Reputation: 171
I have the following data:
df <- read.table(text =
" id country
1 IT
1 IT
1 USA
2 USA
2 FR
2 IT
3 USA
3 USA
3 IT
3 FR", header = T)
I need to find frequency of each country within every ID. So, the desired output is:
id IT USA FR
1 2 1 0
2 1 1 1
3 1 2 1
I know how to calculate with count() the number of rows for each id but I don't know how to display by each country.

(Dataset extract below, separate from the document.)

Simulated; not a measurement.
{"material": "Pm-3m RbGeI₃(110) on F-43m AlAs(110)", "family": "junctions of semiconductors and insulators", "design": {"substrate": "AlAs", "film": "RbGeI3", "fit": 1}, "method": "One abrupt interface between two stoichiometric slabs in vacuum, at 0 K, with the film strained to the substrate. Each crystal was relaxed beforehand in r²SCAN+rVV10 in VASP. The learned potential PET-MAD ranked its faces and endings, and with D3 chose the arrangement, and but for a ferromagnet set the film's thinning and inner displacements and each slab's far face, which DFT holds as they are. r²SCAN+rVV10 in our DFT code (PAW, 480 eV, dipole correction) relaxed up to 6 Å on each side of the interface, and the same atoms of each slab alone, for up to three pairs of endings. The values are those of the pair with the highest work of separation less what its two cuts cost in the potential. Band edges are those of the unstrained bulk crystals in HSE06, plus any spin–orbit shift from r²SCAN in VASP, lined up by the atoms' potentials in each slab's middle, and followed to the interface along any field there.", "check_against_measurements": {"summary": "The valence offsets were compared with published measurements on 103 pairs, whatever face was measured, and the conduction offsets on 40, many of them derived from measured gaps. They were 0.91 and 0.93 eV off (root mean square). Half of the valence offsets were within 0.38 eV, but 19 missed by over 1 eV, and the worst by 3.9 eV. Sorted afterwards, those with a face that is said to be made neutral by a partly filled plane, or with a warning of a field, did no better than predicting no change, and those with a gap of over 6 eV were about 1.2 eV off. The work and the dipole are unchecked. About a fifth of the library was added after this comparison: most of its magnets, ordered alloys and semimetals, every crystal of over 24 atoms, and those with Pr, Nd or a noble gas.", "properties": {"valence offset": {"bar": "missed, with a mean error in a change of 0.92 eV, against a bar of 0.35 and 1.76 for predicting no change", "least_change_taken_as_resolved": "0.95 eV"}, "conduction offset": {"bar": "missed, with a mean error in a change of 0.70 eV, against a bar of 0.35 and 1.42 for predicting no change", "least_change_taken_as_resolved": "0.95 eV"}}}, "known_limit": "An outer plane is only partly filled on RbGeI₃(110) (which keeps I of a plane of I₂). Such a face's bare levels may be far from a real surface's, and so may the line-up where the crystals hardly bond. The comparison with measurements didn't count these among its partly filled polar planes. Our DFT code often warns that a k-mesh, which is shifted off Γ, lacks the crystal's symmetry. For 107 bulk crystals with that warning, the HSE06 gaps were within 0.1 eV of VASP's. Its effect on the slabs is untested.", "warnings": ["Nothing tests whether the two crystals would react, or whether this interface could be grown. Other faces, endings or oxygen contents can give very different values."], "substrate": {"formula": "AlAs", "space_group": "F-43m", "lattice_lengths_A": [5.667, 5.667, 5.667], "face": "(110)", "cells_in_the_ending": 1, "outer_planes_before_relaxing": "AlAs, AlAs at 2.0 Å", "hse06_gap_eV": 1.98, "spin_orbit_coupling_included": true, "bare_ionisation_energy_eV": 5.74, "bare_electron_affinity_eV": 3.76}, "film": {"formula": "RbGeI3", "space_group": "Pm-3m", "lattice_lengths_A": [5.826, 5.826, 5.826], "face": "(110)", "cells_in_the_ending": 1, "outer_planes_before_relaxing": "I, RbGeI at 2.1 Å", "hse06_gap_eV": 0.36, "spin_orbit_coupling_included": true, "bare_ionisation_energy_eV": 4.87, "bare_electron_affinity_eV": 4.51}, "fit": "1 cell of RbGeI₃(110) on 2 of AlAs(110), with [001] along [001], in 45.4 Å² and 66 atoms; the film is strained by −2.7% and −2.7% in the plane and +2.3% along its normal", "values": {"valence_offset_eV": -0.04, "conduction_offset_eV": -1.66, "work_of_separation_J_per_m2": 0.3, "shortest_distance_across_A": 2.85, "interface_dipole_eV": -0.91, "alignment": "between types I and II, as the two valence edges are nearly level"}, "standard_errors": {}, "definitions": {"valence_offset_eV": "The film's valence edge less the substrate's.", "conduction_offset_eV": "The film's conduction edge less the substrate's.", "work_of_separation_J_per_m2": "The energy to part the interface into two relaxed slabs, with the film still strained.", "shortest_distance_across_A": "The shortest distance between an atom of the substrate and one of the film.", "interface_dipole_eV": "How far joining raises the film's levels against the substrate's, from where a common vacuum level puts them."}, "search": ["the learned potential PET-MAD, with D3's dispersion, relaxed 32 placings, and has a work of separation of 0.30 J/m² for this one", "AlAs ends, before relaxing and in one cell of its face, in AlAs, AlAs at 2.0 Å", "RbGeI₃ ends, before relaxing and in one cell of its face, in I, RbGeI at 2.1 Å"], "other_endings": [], "bonding": "shortest distance across 2.85 Å (I–Al, the film's atom first); contacts within 1.17 times their covalent radii and 0.7 Å of both atoms' shortest: I–Al 2.2 per nm² at 2.85 Å, Rb–As 2.2 per nm² at 3.84 Å", "structure": {"cell_A": [[0.0, 5.667, 0.0], [-8.015, 0.0, 0.0], [0.0, 0.0, 56.0]], "symbols": "Al As Al As Al As Al As Al As Al As Al As Al As Al As Al As Al As Al As Al As Al As Al As Al As Al As Al As I Rb Ge I I I Rb Ge I I I Rb Ge I I I Rb Ge I I I Rb Ge I I I Rb Ge I I", "substrate_atoms": 36, "positions_from_the_learned_potential_A": [[-4.01, 5.24, 7.3], [-2.01, 4.08, 6.62], [-2.0, 2.85, 8.75], [-4.01, 1.43, 8.86], [-4.01, 5.65, 10.86], [-2.0, 4.22, 10.82], [-2.0, 2.83, 12.84], [-4.01, 1.42, 12.84], [-4.01, 0.0, 14.85], [-2.0, 4.25, 14.85], [-2.0, 2.83, 16.85], [-4.01, 1.42, 16.85], [-4.01, 5.65, 18.84], [-2.0, 4.24, 18.85], [-1.99, 2.85, 20.9], [-4.01, 1.43, 20.82], [-4.0, 5.24, 22.36], [-2.02, 4.06, 23.0], [-0.0, 5.24, 7.3], [-6.01, 4.08, 6.62], [-6.01, 2.85, 8.75], [-0.0, 1.43, 8.86], [-8.01, 5.65, 10.86], [-6.01, 4.22, 10.82], [-6.01, 2.83, 12.84], [0.0, 1.42, 12.84], [0.0, 0.0, 14.85], [-6.01, 4.25, 14.85], [-6.01, 2.83, 16.85], [-8.01, 1.42, 16.85], [-8.01, 5.66, 18.85], [-6.01, 4.22, 18.88], [-6.03, 2.84, 20.95], [-0.0, 1.41, 20.85], [-0.03, 5.41, 22.64], [-6.01, 4.1, 23.05], [-3.81, 1.22, 49.38], [-2.68, 4.05, 47.21], [-6.13, 1.22, 47.96], [-6.76, 4.04, 48.05], [-0.8, 1.21, 45.64], [-4.95, 1.22, 45.43], [-6.7, 4.05, 43.46], [-2.69, 1.21, 43.46], [-2.69, 4.05, 43.46], [-4.69, 1.21, 41.36], [-0.69, 1.21, 41.36], [-2.69, 4.05, 39.25], [-6.7, 1.21, 39.25], [-6.7, 4.05, 39.25], [-0.69, 1.21, 37.14], [-4.69, 1.21, 37.14], [-6.7, 4.05, 35.04], [-2.69, 1.21, 35.04], [-2.69, 4.05, 35.04], [-4.69, 1.21, 32.93], [-0.69, 1.21, 32.93], [-2.69, 4.05, 30.82], [-6.7, 1.21, 30.82], [-6.7, 4.05, 30.82], [-0.98, 1.22, 28.87], [-4.91, 1.22, 28.52], [-6.64, 4.03, 26.89], [-2.43, 1.16, 26.52], [-2.77, 4.05, 26.77], [-8.01, 1.2, 24.99]], "relaxed_positions_A": [[-4.01, 5.24, 7.3], [-2.01, 4.08, 6.62], [-2.0, 2.85, 8.75], [-4.01, 1.43, 8.86], [-4.01, 5.65, 10.86], [-2.0, 4.22, 10.82], [-2.0, 2.83, 12.84], [-4.01, 1.42, 12.84], [-4.01, 0.0, 14.85], [-2.0, 4.25, 14.85], [-2.0, 2.83, 16.85], [-4.01, 1.42, 16.85], [-4.02, 5.65, 18.83], [-2.01, 4.24, 18.86], [-2.0, 2.85, 20.91], [-4.01, 1.44, 20.83], [-4.01, 5.25, 22.38], [-2.03, 4.06, 23.03], [-0.0, 5.24, 7.3], [-6.01, 4.08, 6.62], [-6.01, 2.85, 8.75], [-0.0, 1.43, 8.86], [-8.01, 5.65, 10.86], [-6.01, 4.22, 10.82], [-6.01, 2.83, 12.84], [0.0, 1.42, 12.84], [0.0, 0.0, 14.85], [-6.01, 4.25, 14.85], [-6.01, 2.83, 16.85], [-8.01, 1.42, 16.85], [-8.01, 5.66, 18.85], [-6.02, 4.22, 18.88], [-6.03, 2.85, 20.96], [-0.01, 1.41, 20.86], [-0.03, 5.38, 22.61], [-6.01, 4.11, 23.08], [-3.85, 1.23, 49.38], [-2.71, 4.06, 47.21], [-6.16, 1.24, 47.96], [-6.79, 4.05, 48.05], [-0.83, 1.23, 45.64], [-4.98, 1.23, 45.43], [-6.73, 4.06, 43.46], [-2.72, 1.23, 43.46], [-2.72, 4.06, 43.46], [-4.73, 1.23, 41.36], [-0.72, 1.23, 41.36], [-2.72, 4.06, 39.25], [-6.73, 1.23, 39.25], [-6.73, 4.06, 39.25], [-0.72, 1.23, 37.14], [-4.73, 1.23, 37.14], [-6.73, 4.06, 35.04], [-2.72, 1.23, 35.04], [-2.72, 4.06, 35.04], [-4.73, 1.23, 32.93], [-0.72, 1.23, 32.93], [-2.72, 4.06, 30.82], [-6.73, 1.23, 30.82], [-6.73, 4.06, 30.82], [-1.0, 1.24, 28.89], [-4.92, 1.23, 28.6], [-6.59, 4.06, 26.87], [-2.36, 1.18, 26.5], [-2.73, 4.06, 26.71], [-7.98, 1.23, 25.02]], "largest_force_eV_per_A": 0.043}, "run_times": ["structure search with the learned potential PET-MAD and D3 (66 atoms): 105 s on 16 vCPUs (AMD EPYC).", "r²SCAN+rVV10 potentials and edges of a bulk crystal in our DFT code, 2 runs (2 to 5 atoms): 4 to 12 s each on 16 vCPUs (AMD EPYC, Intel Xeon).", "HSE06 band edges of a bulk crystal in our DFT code, 2 runs (2 to 5 atoms): 6 to 18 s each on 16 vCPUs (AMD EPYC).", "r²SCAN+rVV10 relaxation of a slab in our DFT code, 3 runs (30 to 66 atoms): 17 to 124 s each on 16 vCPUs (AMD EPYC, Intel Xeon).", "r²SCAN+rVV10 single point of a slab in our DFT code, 3 runs (30 to 66 atoms): 22 to 87 s each on 16 vCPUs (AMD EPYC, Intel Xeon)."]}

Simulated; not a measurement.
{"film": "hydrogenated amorphous silicon nitride (SiN:H) with 20% H", "gas": "Ar", "method": "Plane-wave PAW DFT in VASP 6.6.1, at Γ, in fixed periodic cells with one neutral molecule or atom of the gas. The learned potential PET-MAD-S 1.6, with D3, proposed the sites and paths, and chose the optimiser's steps. Any structure here was then relaxed on r²SCAN+rVV10's own forces, with a cutoff of 400 eV and VASP's standard PAW datasets for most non-metals. Those settings also gave the vibrations, and leave multiple bonds such as N₂'s about 1% too long. Energies are single points at those structures, with more accurate datasets and a cutoff of 600 eV, in r²SCAN+rVV10, rev-vdW-DF2, PBE0-D3(BJ) and r²SCAN. The last lacks long-range dispersion, and any of them may prefer another site or path than the first's. Spin is assumed to be absent. Energies have no zero-point or thermal term, unless they say so.", "cells": "The film is modelled by 5 periodic cells, with no surface, which were chosen from 12 for a low energy and a wide gap. Each was built from chosen groups, with no dangling bond, by Wooten, Winer and Weaire's bond switching on our own rough springs, at a chosen 2.5 g/cm³, so its chemistry is assumed, and a deposited film has more defects. The learned potential PET-MAD-S 1.6 then relaxed each, with or without a brief anneal, and kept whichever of 40 or more local disturbances lowered it, and r²SCAN+rVV10 relaxed it to zero stress. Relaxing them left one twofold N, in the fourth. This case tried 5 of them, with their atoms relaxed again in VASP.", "check_against_measurements": "This case has no verdict of its own. r²SCAN+rVV10's medians, with zero-point energy, were compared with measurements by marks that were set beforehand. For He, Ne, H₂, O₂, Ar and N₂ in plain, melt-quenched amorphous SiO₂ they're 0.07 eV from silica glass's heats of solution on average, and five bind too strongly. That passes the mark of 0.1 eV, but is 64% of their mean size, so it shows little more than that they're small. SiO₂ of ordinary density that was built by bond switching does the same.", "known_errors": "These are in r²SCAN+rVV10, with percentages of the values' mean size. A case's cells scatter by 0.12 eV (33%) on average, as a standard deviation, so a median of five is itself rough. In cells of 22 films, nearly all of light elements, eight k-points, relaxing at the final settings, or single points in a second code (our DFT code) each moved the value by at most 0.006 eV (under 2%) on average, as did eight copies of the cell with one molecule, in the learned potential. A harder search from another seed found a site more than 0.05 eV lower in 1 of 30 cells, by 0.38 eV (57% of that one).", "film_alone": {"atoms_in_a_cell": {"Si": 44, "N": 62, "H": 26}, "density_g_per_cm3": 2.52, "median_gap_at_Γ_eV": {"r²SCAN+rVV10": 4.0, "rev-vdW-DF2": 3.49, "PBE0-D3(BJ)": 5.73, "r²SCAN": 4.16}}, "definitions": "A cell's energy of solution is that of moving one molecule or atom from the vacuum to the lowest site found in that cell, and is negative where it binds. The gas has to stay whole, with no new covalent bond, though it may bind to a metal's ion, and H₂O, NH₃, HF and H₂ to any cation. The potential relaxed it from dozens of starts in each cell, and r²SCAN+rVV10 from the lowest few of those. A real film also has rare sites that cells so small lack, which could hold the first of a gas more tightly. The gas's vibrations are harmonic, with the film held. One whose force constant is negative or under 0.05 eV/Å² is listed as soft, and is raised to that wherever it's used. The film's strain energy is that of its atoms as they stand, with the gas taken away, minus the relaxed film's. Two of the film's atoms count as bonded up to 0.33 Å beyond their covalent radii's sum, but not a metal to a metal, Si or Ge, nor two cations that only share an edge. A bond is listed as broken or made only if their distance also changes by more than 0.5 Å.", "cells_with_a_value": 5, "median_energy_of_solution_eV": {"r²SCAN+rVV10": 0.22, "rev-vdW-DF2": 0.3, "PBE0-D3(BJ)": 0.22, "r²SCAN": 0.48}, "methods_with_dispersion_agree": {"on_the_sign": true, "spread_eV": 0.08, "as_a_percent_of_r²SCAN+rVV10's": 36}, "r²SCAN+rVV10's_median_with_the_gas's_zero-point_energy_eV": 0.24, "by_cell": {"cell 1": {"energy_above_the_free_gas_eV": {"r²SCAN+rVV10": 0.22, "rev-vdW-DF2": 0.3, "PBE0-D3(BJ)": 0.22, "r²SCAN": 0.48}, "r²SCAN+rVV10": {"zero-point_energy_above_the_free_gas's_eV": 0.02, "gas's_wavenumbers_per_cm": [70, 130, 170], "nearest_contacts_Å": "Ar···H 2.46, Ar···H 2.46, Ar···H 2.58, Ar···H 2.58, Ar···H 2.63, Ar···H 2.80", "gas's_Bader_charge": -0.02, "from_its_centre_to_the_untouched_film's_nearest_atom_Å": 2.19, "film's_largest_move_Å": "H 0.29", "film's_strain_energy_eV": 0.11, "film's_bonds_changed": "none", "film's_atoms_within_4_Å_of_that_centre": "H -0.88 1.57 1.68; H 2.39 0.56 -0.22; H -0.02 -2.44 -0.83; H -1.76 -1.55 -1.09; H -2.49 0.50 -0.70; H 1.29 -1.65 1.86; H -1.43 -1.54 1.88; H 0.03 2.38 -1.53; N -1.69 2.07 1.32; N 0.90 -2.57 -1.25; N -0.89 2.79 -1.41; N 0.82 -1.81 2.75; Si 3.40 -0.48 -0.26; N -3.06 1.03 -1.35; N 2.87 -1.90 0.68; Si -1.33 3.32 0.17; H 3.00 0.28 1.93; N -0.24 0.59 3.63; H 0.29 1.46 3.50; N -3.58 -0.36 1.28; Si -2.17 2.13 -2.31; Si 2.19 -3.13 -0.28; Si -2.86 -1.84 1.84; Si -3.18 1.31 1.79; Si -3.01 -2.31 -1.01"}}, "cell 2": {"energy_above_the_free_gas_eV": {"r²SCAN+rVV10": 0.42, "rev-vdW-DF2": 0.55, "PBE0-D3(BJ)": 0.4, "r²SCAN": 0.67}, "r²SCAN+rVV10": {"zero-point_energy_above_the_free_gas's_eV": 0.02, "gas's_wavenumbers_per_cm": [80, 130, 190], "nearest_contacts_Å": "Ar···H 2.28, Ar···H 2.50, Ar···H 2.55, Ar···H 2.59, Ar···H 2.68, Ar···H 2.80", "gas's_Bader_charge": -0.03, "from_its_centre_to_the_untouched_film's_nearest_atom_Å": 2.05, "film's_largest_move_Å": "H 0.53", "film's_strain_energy_eV": 0.15, "film's_bonds_changed": "none", "film's_atoms_within_4_Å_of_that_centre": "H -0.65 2.18 -0.06; H 1.65 0.03 -1.88; H 2.21 -1.03 0.76; H 0.19 -2.07 1.55; H -1.57 0.34 2.15; H -1.91 -2.02 0.33; N 2.30 -0.68 1.72; N -2.21 0.95 -1.77; N 1.22 -0.31 -2.73; N -0.63 2.88 -0.79; Si 1.12 -1.55 2.58; N -2.13 -0.48 2.39; H 0.57 -3.16 -0.86; H 2.16 2.44 -0.64; Si -2.95 -1.32 1.12; N -2.87 1.84 0.88; H -2.49 0.32 -2.52; Si -1.48 2.41 -2.20; H 0.65 2.37 2.61; Si -3.41 1.13 -0.56; Si 0.81 -2.05 -2.90; H -0.68 -2.08 -3.04; N 0.22 -0.65 3.78; N 1.16 -3.31 -1.69; H -3.26 1.35 1.69; N -3.91 -0.48 -0.17; Si 0.75 0.98 -3.80"}}, "cell 3": {"energy_above_the_free_gas_eV": {"r²SCAN+rVV10": 0.42, "rev-vdW-DF2": 0.53, "PBE0-D3(BJ)": 0.39, "r²SCAN": 0.68}, "r²SCAN+rVV10": {"zero-point_energy_above_the_free_gas's_eV": 0.02, "gas's_wavenumbers_per_cm": [80, 150, 160], "nearest_contacts_Å": "Ar···H 2.31, Ar···H 2.46, Ar···H 2.51, Ar···H 2.55, Ar···H 2.55, Ar···H 2.90", "gas's_Bader_charge": -0.02, "from_its_centre_to_the_untouched_film's_nearest_atom_Å": 2.16, "film's_largest_move_Å": "H 0.30", "film's_strain_energy_eV": 0.15, "film's_bonds_changed": "none", "film's_atoms_within_4_Å_of_that_centre": "H 1.01 -1.84 -0.96; H -1.68 0.12 1.79; H 0.71 1.18 -2.10; H -1.45 2.09 -0.13; H -0.06 1.01 2.34; H 2.70 0.09 1.05; H -2.55 0.08 -1.42; N 1.05 2.09 -1.78; N 2.55 0.96 1.55; N -1.66 2.47 -1.06; Si -2.52 -1.06 1.77; N -1.89 -2.54 1.04; N 0.50 1.39 3.10; N -0.05 -2.03 2.82; N -2.94 -0.82 -1.68; H -0.70 -1.78 -3.05; Si 1.62 -3.14 -0.72; H 0.93 -1.83 3.04; Si -0.26 3.27 -1.76; Si -0.44 -3.31 1.71; Si 2.07 0.77 3.18; H 0.63 3.47 1.70"}}, "cell 4": {"energy_above_the_free_gas_eV": {"r²SCAN+rVV10": -0.32, "rev-vdW-DF2": -0.31, "PBE0-D3(BJ)": -0.31, "r²SCAN": -0.1}, "r²SCAN+rVV10": {"zero-point_energy_above_the_free_gas's_eV": 0.01, "gas's_wavenumbers_per_cm": [20, 30, 50], "nearest_contacts_Å": "Ar···H 2.73, Ar···H 2.87, Ar···H 3.15, Ar···H 3.27, Ar···H 3.36, Ar···H 3.41", "gas's_Bader_charge": -0.01, "from_its_centre_to_the_untouched_film's_nearest_atom_Å": 2.73, "film's_largest_move_Å": "H 0.01", "film's_strain_energy_eV": 0.0, "film's_bonds_changed": "none", "film's_atoms_within_4_Å_of_that_centre": "H 1.01 2.35 -0.97; H 0.75 2.53 1.13; H 2.27 -0.55 -2.10; H -0.32 -2.95 1.37; H -2.45 -2.31 -0.04; H -2.29 -0.68 -2.43; H 3.42 -0.10 0.39; H -0.49 2.24 2.60; N -2.77 -2.15 0.91; H -1.04 -2.16 -2.86; N 1.10 -3.21 -1.59; N 1.38 3.24 -1.29; N -2.78 1.84 -1.81; H -2.63 0.59 2.74; N 1.27 3.37 1.37; Si -2.42 0.66 -3.01; N 2.56 -1.22 -2.80; N -3.38 0.63 2.05"}}, "cell 5": {"energy_above_the_free_gas_eV": {"r²SCAN+rVV10": -0.3, "rev-vdW-DF2": -0.3, "PBE0-D3(BJ)": -0.3, "r²SCAN": -0.1}, "r²SCAN+rVV10": {"zero-point_energy_above_the_free_gas's_eV": 0.01, "gas's_wavenumbers_per_cm": ["soft", 30, 50], "nearest_contacts_Å": "Ar···H 3.26, Ar···H 3.27, Ar···H 3.29, Ar···H 3.51, Ar···N 3.58, Ar···H 3.64", "gas's_Bader_charge": -0.01, "from_its_centre_to_the_untouched_film's_nearest_atom_Å": 3.26, "film's_largest_move_Å": "H 0.01", "film's_strain_energy_eV": 0.0, "film's_bonds_changed": "none", "film's_atoms_within_4_Å_of_that_centre": "H -1.40 -2.83 -0.81; H 0.55 -3.01 1.17; H 0.65 3.11 -0.86; H -2.97 0.85 -1.66; N -2.99 -0.33 1.94; H 1.61 2.88 1.54; N 2.14 -1.09 -2.83; N 2.43 1.64 -2.32; H 1.58 1.89 -2.84; H -1.28 1.05 -3.51; N -0.98 -2.06 3.16; N -0.96 0.84 3.69; N 0.96 -3.51 -1.51; Si 0.36 -3.95 0.07; H 1.48 -0.92 -3.60"}}}, "run_times": ["r²SCAN+rVV10 relaxation and vibrations of the free gas, in VASP (1 atoms): 98 s on 16 vCPUs (Intel Xeon).", "single points in r²SCAN+rVV10, then rev-vdW-DF2, then r²SCAN, then PBE0-D3(BJ), in VASP, 16 runs (1 to 133 atoms): 177 to 2,034 s each on 16 vCPUs (AMD EPYC, Intel Xeon).", "r²SCAN+rVV10 relaxation of the film alone, in VASP, 8 runs (132 atoms): 137 to 942 s each on 16 vCPUs (AMD EPYC, Intel Xeon).", "the search for sites and paths with the learned potential PET-MAD-S 1.6, 5 runs (133 atoms): 2,089 to 2,951 s each on 16 vCPUs (AMD EPYC).", "r²SCAN+rVV10 relaxation of the gas at a site, in VASP, 10 runs (133 atoms): 150 to 263 s each on 16 vCPUs (AMD EPYC, Intel Xeon).", "r²SCAN+rVV10 search for the saddle at a top, in VASP, 8 runs (133 atoms): 271 to 744 s each on 16 vCPUs (AMD EPYC, Intel Xeon).", "r²SCAN+rVV10 relaxations from both sides of the highest top, in VASP, 5 runs (133 atoms): 1,142 to 3,846 s each on 16 vCPUs (AMD EPYC, Intel Xeon).", "single points in r²SCAN+rVV10, in VASP, 10 runs (132 atoms): 191 to 352 s each on 16 vCPUs (AMD EPYC, Intel Xeon).", "r²SCAN+rVV10 vibrations of the gas in the held film, in VASP, 10 runs (133 atoms): 378 to 535 s each on 16 vCPUs (AMD EPYC, Intel Xeon)."]}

Thanks for help!
Upvotes: 0
Views: 357
Reputation: 757
it can be done with xtabs
in simple way :
xtabs(~df$id+df$country) or
xtabs(~df+country,data=df)
output:
df$country
df$id FR IT USA
1 0 2 1
2 1 1 1
3 1 1 2
Upvotes: 0
Reputation: 8374
With dplyr
:
library(dplyr)
df %>%
group_by(id) %>%
count(country) %>% # count having grouped by ids
spread(country, n) # we spread the values, in order to have long format
# A tibble: 3 x 4
# Groups: id [3]
id FR IT USA
<int> <int> <int> <int>
1 1 NA 2 1
2 2 1 1 1
3 3 1 1 2
This if you want to replace NA
with 0
:
df %>%
group_by(id) %>%
count(country) %>%
spread(country, n) %>%
mutate_each(funs(replace(., is.na(.), 0))) # mutate applied for all variables, where we find NA
# A tibble: 3 x 4
# Groups: id [3]
id FR IT USA
<int> <dbl> <dbl> <dbl>
1 1 0 2 1
2 2 1 1 1
3 3 1 1 2
Upvotes: 3